**WHAT YOU HAVE TO DO**
Given the entries that follow, write out exactly the lines starting at the one containing "rock-salt AgCl in" and ending at the one containing "With HSE06 hybrid", both ends included, and only those.

**DATA TO EXAMINE**
DFT results

Al1 Ga3 N6 Sc2 (10-10) in No. 157, 9.9 Å film | GGA-PBEsol | electron affinity: 2.24 eV
ThCr2Si2-type LaCo2P2 (101), 3.5 Å film | GGA-PBEsol | mean density of states in a window of roughly ±0.2 eV centred on EF: 0.917 states/eV per atom | spin polarization ratio near the Fermi energy: -41.57 % | maximum spin magnetic moment on a single atom: 0.320 μB
Al1 As3 Ga4 P2 in No. 8 | r2SCAN meta-GGA | harmonic mean of the directional hole effective masses: 0.214 m₀
t-HfO2 (100), 8.9 Å film | r2SCAN meta-GGA | electron affinity: 1.58 eV; vs experiment: HfO2 (phase not stated): electron affinity 2.5 eV
K1 Na1 Te1 in No. 62 | HSE06@PBE | calculated direct band gap: 2.764 eV
Pd1 Pt1 Si1 (010) in No. 12, 5.9 Å film | r2SCAN meta-GGA | calculated energy band gap: 0.00 eV
rock-salt AgCl in Fm-3m, (001) surface, 16.9 Å film | r2SCAN meta-GGA (remark: doubtful: it includes the strain energy of another functional's geometry) | surface energy σ: 0.24 J/m²
Zr3RuW2Si3 in Amm2, (010) surface, 6.1 Å film | GGA-PBE | average distance from each atom to its closest neighbor: 2.575 Å | slab thickness between the outermost nuclei: 4.649 Å | minimum nearest-neighbour distance: 2.436 Å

With HSE06 hybrid DFT, we obtain for Ge15 Pt1 Se8 Te8 (space group #1) a theoretical band gap of 0.51 eV. Calculations on Cr1 Ir5 (space group #12) with r2SCAN meta-GGA yield a theoretical band gap of 0.00 eV.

First-principles data

Crystal  Symmetry  System  measured  Functional  Result
zinc-blende BP  F-43m  (110) surface, 11.2 Å film  -  r2SCAN meta-GGA  ionization energy 5.74 eV
sillimanite (Al$_{2}$SiO$_{5}$)  Pnma  neutral He at an interstitial site, 32-atom cell  undoped Al2SiO5 (Pnma): band gap 9.1 eV (single crystal, XPS valence edge plus core-level electron energy loss onset)  DFT-LDA  calculated widest gap in the density of states around E$_{F}$ 5.249 eV; calculated E$_{LUMO}$ − E$_{HOMO}$ 5.249 eV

**ANSWER FOR THIS EXERCISE**
rock-salt AgCl in Fm-3m, (001) surface, 16.9 Å film | r2SCAN meta-GGA (remark: doubtful: it includes the strain energy of another functional's geometry) | surface energy σ: 0.24 J/m²
Zr3RuW2Si3 in Amm2, (010) surface, 6.1 Å film | GGA-PBE | average distance from each atom to its closest neighbor: 2.575 Å | slab thickness between the outermost nuclei: 4.649 Å | minimum nearest-neighbour distance: 2.436 Å

With HSE06 hybrid DFT, we obtain for Ge15 Pt1 Se8 Te8 (space group #1) a theoretical band gap of 0.51 eV. Calculations on Cr1 Ir5 (space group #12) with r2SCAN meta-GGA yield a theoretical band gap of 0.00 eV.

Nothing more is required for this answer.